The way it’s currently done children are convinced at an early age that reading is a boring, difficult chore.
Nope - Asimov, Bester, Clarke - whom he calls the A, B, Cs of science fiction - which leads to the question about Ray
I’ve always thought so.
Yeah, we didn’t do Bradbury but had far too much exposure to Steinbeck’s worst exercises in depression. Literature in grade school was a pretty mixed bag for me. On the one To Kill a Mockingbird was a little grim but captivating - an excellent book for HS students to get exposure to. On the other I never saw the point of forcing me to slog through Milton’s Paradise Lost.
Also Thomas “It-Can-Always-Get-Worse” Hardy can fuck right off.
They made us read Crime and Punishment, the Stranger and 1984 in the same year in high school. It’s a wonder any of us survived.
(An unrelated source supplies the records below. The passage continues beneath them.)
| crystal | space group | method | result |
|---|---|---|---|
| Sc3Al6B2P6 | Cm | ML-r²SCAN | unscreened plasma frequency 2.57 eV |
| Ta6WRu5 | Immm | ML-r²SCAN | unscreened plasma frequency 3.97 eV |
| Bi2Se | C2/m | ML-r2SCAN+rVV10 | unscreened plasma frequency 4.43 eV |
| HoTaB3C | Cm | ML-r2SCAN, from the Fermi surface | ⟨ħω_p⟩ 3.93 eV |
| Hf9Ti3Sn3GePd2 | P4/mmm | ML-r²SCAN | unscreened plasma frequency 2.60 eV |
| Co2Au3Al3 | P4/mmm | ML-r²SCAN | unscreened plasma frequency 5.05 eV |
| Sr2Ga2Cl2P | Imma | ML-r²SCAN | unscreened plasma frequency 2.71 eV |
| HfPdGe | P-62m | ML-r²SCAN | unscreened plasma frequency 1.77 eV |
| TiVGeN | P-3m1 | ML-r²SCAN | unscreened plasma frequency 3.86 eV |
| Te2Co2In | Immm | ML-r²SCAN | unscreened plasma frequency 2.31 eV |
| Ta2Lu2C | R-3m | ML-r²SCAN | unscreened plasma frequency 3.19 eV |
| La3Al6Ga8AgRh2 | C2 | ML-r²SCAN | unscreened plasma frequency 3.22 eV |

Yeah, To Kill a Mockingbird is the greatest work of American literature, and should definitely be taught in schools.
Thankfully I never had to read Milton or Hardy, but I did have to read Hemmingway.
I rewatched the latin-american version, in it Martin says “Asimov!, Master! (not Bester), Clarke!”, so probably a mistake by the voice actors or a translator that did not know about Alfred Bester.
And nothing about an “ABC” either.
I must have mentally replaced “Master” with Heinlein in the years since I saw that episode.